◆ Problem description
According to the passage on the magnetic head, what two materials does the sintered body (AlTic) contain?

◆ Reading passage

*** Begin section ***

As shown in FIGS. 2 and 3, the magnetic head (magnetic recording head) 33 is formed as a flying head, and comprises the substantially cuboid slider 42 and the head section 44 formed on the outflow or trailing end portion of the slider. The slider 42 is formed of, for example, a sintered body (AlTic) containing alumina and titanium carbide, and the head section 44 is a thin film.

The slider 42 has a rectangular disk-facing surface or air-bearing surface (ABS) 43 configured to face a surface of the magnetic disk 12. The slider 42 is kept flying at a predetermined height from the disk surface by airflow C that is produced between the disk surface and the ABS 43 as the disk 12 rotates. The direction of airflow C is coincident with the direction of rotation B of the disk 12. The slider 42 is disposed on the surface of the disk 12 in such a manner that the longitudinal direction of the ABS 43 is substantially coincident with the direction of airflow C.

The slider 42 comprises leading and trailing ends 42a and 42b on the inflow and outflow sides, respectively, of airflow C. The ABS 43 of the slider 42 is formed with leading and trailing steps, side steps, negative-pressure cavity, etc., which are not shown.

*** End section ***

◆ Records supplied
*** Begin section ***

Relaxed structures: NbWS4

One point defect at a time was put into NbWS4: W-on-Nb antisite; S-on-W antisite. The perfect cell has 24 atoms. Its lattice was held, and the atoms relaxed.

NbWS4 (Pmma), relaxed in PBE+D3(BJ) (VASP):
{"group": "Pmma", "cell": {"a": 11.956, "b": 3.23, "c": 5.608}, "sites": [["Nb", "2e", 0.25, 0, 0.8285], ["S", "4i", 0.1208, 0, 0.1709], ["S", "4j", 0.1181, 0.5, 0.6613], ["W", "2f", 0.25, 0.5, 0.3364]]}

A neutral W-on-Nb antisite in NbWS4 (Pmma), 24-atom cell, relaxed in PBE+D3(BJ) (VASP):
{"group": "Amm2", "cell": {"a": 11.956, "b": 6.459, "c": 11.216}, "sites": [["Nb", "2a", 0, 0, 0.4167], ["Nb", "2b", 0.5, 0, 0.0855], ["Nb", "2b", 0.5, 0, 0.5854], ["S", "4c", 0.1281, 0, 0.0831], ["S", "4c", 0.13, 0, 0.5858], ["S", "4c", 0.3707, 0, 0.9143], ["S", "4c", 0.3707, 0, 0.4143], ["S", "8f", 0.13, 0.2461, 0.8318], ["S", "8f", 0.3681, 0.25, 0.6692], ["W", "2a", 0, 0, 0.9156], ["W", "4d", 0, 0.2485, 0.667], ["W", "4e", 0.5, 0.2499, 0.3317]]}

A neutral S-on-W antisite in NbWS4 (Pmma), 24-atom cell, relaxed in PBE+D3(BJ) (VASP):
{"group": "Amm2", "cell": {"a": 11.956, "b": 6.459, "c": 11.216}, "sites": [["Nb", "4d", 0, 0.2497, 0.1657], ["Nb", "4e", 0.5, 0.2398, 0.3293], ["S", "2b", 0.5, 0, 0.6486], ["S", "4c", 0.1314, 0, 0.5812], ["S", "4c", 0.1321, 0, 0.0817], ["S", "4c", 0.3622, 0, 0.4007], ["S", "4c", 0.3696, 0, 0.9185], ["S", "8f", 0.1293, 0.2495, 0.8366], ["S", "8f", 0.369, 0.2429, 0.1576], ["W", "2a", 0, 0, 0.4184], ["W", "2a", 0, 0, 0.9193], ["W", "2b", 0.5, 0, 0.083]]}
Relaxed structures: Fe2Co3Ni3

In Fe2Co3Ni3, every Fe atom was replaced by Cu or Ru. Each began in the structure of Fe2Co3Ni3, and the atoms and the lattice relaxed within its symmetry.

*** End section ***

◆ Solution below
Alumina and titanium carbide.